Job interviewers are asking more odd ball interview questions than ever before.
These odd ball questions on the face of it “why are manhole covers round and not square” sound ridiculous, and it is the uncertainty of the meaning of the odd ball interview question, that creates fear in the job interviewee.
The answer is in the job specification. All questions asked in the job interview are asked for a reason; there is a skill or quality the employer, through the odd ball interview question, is trying to dissect.
What An Odd ball Question!
To prepare for odd ball interview questions you first need to read the job specification for the position you are applying for. Breakdown the skills required for this role; creativity, logic, communication. Employers also know the importance of hiring someone with the right fit and it is these odd ball job interview questions that uncovers your personality type, your values and your skills and qualities
5 odd ball interview questions
“How many hamburgers were consumed in the UK in 2014?”
This isn’t a question for a McDonalds team member! The question is designed to uncover your thought process and how you can handle complex problems.
What you need to check via the job specification is: does the employer want to recruit a creative thinker or logical problem solver?
There is no right answer in terms of the number of hamburgers as only the directors of McDonalds know this, but the interviewer wants to understand how you approach complex problems.
“If you could be a character from a book or film who would you be and why?”
Questions asking you to pretend to be a famous film star, what animal would you be or which well know political figure best represents you, are designed to uncover your personality traits and values.
Before answering this question, profile the job role and list the skills and qualities required to fit in with this particular organization. Answer the question by saying “I would be X, as X is (add skill/quality relevant to the role….”
“If you won the lottery what would you spend it on?”
No-one cares how you spend your money, rather the employer wants to find out how reasonable you are and what you value.
You could answer that you would invest, that you would treat your friends, that you would spend it on silly things, give it to charity, split it between several options or hide it under your mattress.
The job sector you are applying for can give you an insight into the best suitable answer – I financial role would want to hear how you would invest, whereas a job in the caring sector are looking at your values.
“If you could take 5 things with you to a desert island that you were stranded on, what would you take?”
Your answer (water, food, knife, fire starting kit) doesn’t really matter compared to your thought process. This and similar worded interview questions, are designed to test your logic.
When answering logic based question give explanations behind your reason “a fire lighting kit because fire can be used for 3 things 1…..” To answer this question focus on your reason for picking an object.
If you were in the Army and you had recently returned from a failed mission how would you explain your failure to your senior officer?”
Situation questions can be hard as your brain searches for the meaning of the question but first needs more detail “what was the mission” “who was on the mission” “what went wrong” because the more of an understanding of the situation you have, the better placed you are to answer the interview question.

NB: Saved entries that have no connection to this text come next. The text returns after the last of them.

Simulation summary

* alpha-molybdenum ditelluride, silicon dopant on a tellurium site (Si_Te), dopant-favourable growth limit, (Δμ_Si, Δμ_Te) = (-0.59, -0.3) eV with respect to the elements: r²SCAN+rVV10 with HSE06 band edges (remark: a lower state may be missing; the defect may not keep this charge in a larger cell; not checked against measurements) ΔEf(q = -2) with the Fermi energy at the VBM 4.39 eV
* ScAl7N8 in Cm, interstitial Mo, an ordered alloy, in the growth that favours it most, with chemical potentials relative to the elements of 0 eV for Mo: r²SCAN with HSE06 band edges (remark: a lower state may be missing; an unsure finite-size correction; not checked against measurements) ΔEf(q = +6) with the Fermi energy at the VBM -2.22 eV, ΔEf(q = +5) with the Fermi energy at the VBM -2.23 eV, ΔEf(q = +4) with the Fermi energy at the VBM -1.30 eV, ΔEf(q = +3) with the Fermi energy at the VBM -0.33 eV, ΔEf(q = +2) with the Fermi energy at the VBM 1.68 eV, energy of defect formation with the Fermi level at the gap centre 7.03 eV
* zinc-blende silicon carbide, sodium dopant on a silicon site (Na_Si), dopant-favourable growth limit, (Δμ_Na, Δμ_Si) = (0, -0.59) eV with respect to the elements: r²SCAN with HSE06 band edges (remark: not converged with the cell's size; not checked against measurements) ΔEf(q = 0) with the Fermi energy at the VBM 6.39 eV, ΔEf(q = -1) with the Fermi energy at the VBM 8.20 eV, ΔEf(q = -2) with the Fermi energy at the VBM 10.39 eV, energy of defect formation with the Fermi level at the gap centre 6.39 eV
* C (carbon) in Fd-3m, gold in an interstitial position (Au_i), at the chemical-potential limit giving the lowest formation energy, Δμ(Au) = 0 eV (elemental reference): r²SCAN with HSE06 band edges (remark: a lower state may be missing; not converged with the cell's size; an unsure finite-size correction; the guest may have taken a host atom's site; not checked against measurements) ΔEf(q = +2) with the Fermi energy at the VBM 20.49 eV
* bixbyite indium oxide in Ia-3, boron in an interstitial position (B_i), at the chemical-potential limit giving the lowest formation energy, Δμ(B) = -2.19 eV (elemental reference): r²SCAN with HSE06 band edges (remark: a lower state may be missing; an unsure finite-size correction; not checked against measurements) ΔEf(q = +3) with the Fermi energy at the VBM -6.06 eV, energy of defect formation with the Fermi level at the gap centre -2.15 eV
* HfZrO4 (HZO) in P-1, tungsten dopant on a hafnium site (W_Hf), ordered alloy, chemical potentials referenced to the elemental phases: hybrid DFT (HSE06) (remark: a hybrid suits this metal reservoir poorly; not checked against measurements) ΔEf(q = -2) with the Fermi energy at the VBM 16.79 eV
* cassiterite (tin dioxide), tantalum in an interstitial position (Ta_i), at the chemical-potential limit giving the lowest formation energy, Δμ(Ta) = -3.92 eV (elemental reference): r²SCAN with HSE06 band edges (remark: a lower state may be missing; an unsure finite-size correction; not checked against measurements) ΔEf(q = +5) with the Fermi energy at the VBM -7.23 eV, ΔEf(q = +4) with the Fermi energy at the VBM -4.85 eV, ΔEf(q = +3) with the Fermi energy at the VBM -2.91 eV, energy of defect formation with the Fermi level at the gap centre -0.10 eV
* rhombohedral lithium niobate in R3c, tin dopant on a lithium site (Sn_Li), dopant-favourable growth limit, (Δμ_Sn, Δμ_Li) = (0, -2.35) eV with respect to the elements: r²SCAN with HSE06 band edges (remark: not checked against measurements) ΔEf(q = +3) with the Fermi energy at the VBM -9.82 eV, ΔEf(q = +1) with the Fermi energy at the VBM -1.43 eV, energy of defect formation with the Fermi level at the gap centre -2.28 eV
* GeSi3 in P-4m2, Be on Ge's site, an ordered alloy, in the growth that favours it most, with chemical potentials relative to the elements of 0 eV for Be and 0 eV for Ge: r²SCAN with HSE06 band edges (remark: not checked against measurements) ΔEf(q = -2) with the Fermi energy at the VBM 2.80 eV, energy of defect formation with the Fermi level at the gap centre 1.88 eV
* zinc-blende GaSb in F-43m, C on Ga's site, in the growth that favours it most, with chemical potentials relative to the elements of 0 eV for C and -0.42 eV for Ga: r²SCAN+rVV10 with HSE06 band edges (remark: an unsure finite-size correction; a lower state may be missing; not checked against measurements) ΔEf(q = 0) with the Fermi energy at the VBM 4.11 eV, energy of defect formation with the Fermi level at the gap centre 4.11 eV
* hexagonal indium nitride, phosphorus in an interstitial position (P_i), at Δμ(P) = -1.29 eV vs. the element: r²SCAN with HSE06 band edges + a hydrogenic model with r²SCAN's band mass (remark: an unsure finite-size correction; a lower state may be missing; not checked against measurements) ΔEf(q = +4) with the Fermi energy at the VBM -0.10 eV, ΔEf(q = +3) with the Fermi energy at the VBM 0.49 eV, ΔEf(q = +2) with the Fermi energy at the VBM 1.12 eV, ΔEf(q = +1) with the Fermi energy at the VBM 1.77 eV, ΔEf(q = 0) with the Fermi energy at the VBM 2.45 eV
* Al3N4Y in Cm, boron dopant on a nitrogen site (B_N), ordered alloy, 2a site coordinated by 2 Al and 2 Y at an average distance of 1.99 Å, chemical potentials set to those of the pure elements: hybrid DFT (HSE06) (remark: an unsure finite-size correction; not checked against measurements) ΔEf(q = +5) with the Fermi energy at the VBM -2.94 eV
* rhombohedral antimony telluride in R-3m, nitrogen dopant on a tellurium site (N_Te), Wyckoff 6c, CN = 3 (Sb), d_avg = 3.00 Å, growth conditions minimizing the formation energy, with μ_N − μ_N(element) = -1.03 eV and μ_Te − μ_Te(element) = -0.22 eV: r²SCAN+rVV10 with HSE06 band edges + a hydrogenic model with r²SCAN's band mass (remark: an unsure finite-size correction; not checked against measurements) ΔEf(q = 0) with the Fermi energy at the VBM 3.01 eV
* ZrO2 in P42/nmc, interstitial Ta, in the growth that favours it most, with chemical potentials relative to the elements of 0 eV for Ta: r²SCAN with HSE06 band edges (remark: a lower state may be missing; not checked against measurements) ΔEf(q = +3) with the Fermi energy at the VBM -7.48 eV, ΔEf(q = +2) with the Fermi energy at the VBM -3.87 eV, ΔEf(q = +1) with the Fermi energy at the VBM -0.26 eV
* zinc-blende cadmium sulfide, magnesium in an interstitial position (Mg_i), at the chemical-potential limit giving the lowest formation energy, Δμ(Mg) = -1.74 eV (elemental reference): r²SCAN with HSE06 band edges + a hydrogenic model with r²SCAN's band mass (remark: a lower state may be missing; not checked against measurements) ΔEf(q = +1) with the Fermi energy at the VBM 0.13 eV, ΔEf(q = 0) with the Fermi energy at the VBM 2.21 eV
* zinc-blende GeSi in F-43m, cerium dopant on a silicon site (Ce_Si), Δμ_Ce = 0 eV, Δμ_Si = 0 eV, relative to the elemental phases: r²SCAN with HSE06 band edges (remark: not converged with the cell's size; not checked against measurements) ΔEf(q = +2) with the Fermi energy at the VBM 2.02 eV, ΔEf(q = +1) with the Fermi energy at the VBM 1.44 eV, ΔEf(q = 0) with the Fermi energy at the VBM 2.06 eV, ΔEf(q = -1) with the Fermi energy at the VBM 2.54 eV, ΔEf(q = -2) with the Fermi energy at the VBM 3.99 eV, energy of defect formation with the Fermi level at the gap centre 1.98 eV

Stay away from this train of thought and instead think about the reason why you are being asked this question. This question is looking at how you reflect on your work, how you take feedback and what steps you take to learn from past failures.
When answering the question discuss the 3 steps.
Step 1 Discuss the build up to the mission as this give detail to the generic question
“Prior to the meeting with my senior officer, I would review the mission objective, the resources and equipment we had available, what went well and the overall reason for the failure.” In step one, you are showing how you reflect and learn from experiences, as well as how you prepare for situations
Step 2 In step 2 explain your approach would you take charge of the meeting? Would you let the officers opinions go over your head? Would you negotiate? The best approach is the approach that would need to be adopted in the company you are applying for
Step 3 Here show how you learn from mistakes, explain what steps you would take in a future mission.
With all interview questions, the employer has an agenda – they want to uncover a desired skill or quality or to check if you don’t possess these essential criteria. With all odd-ball interview questions, ask what skill or quality does the employer want to uncover?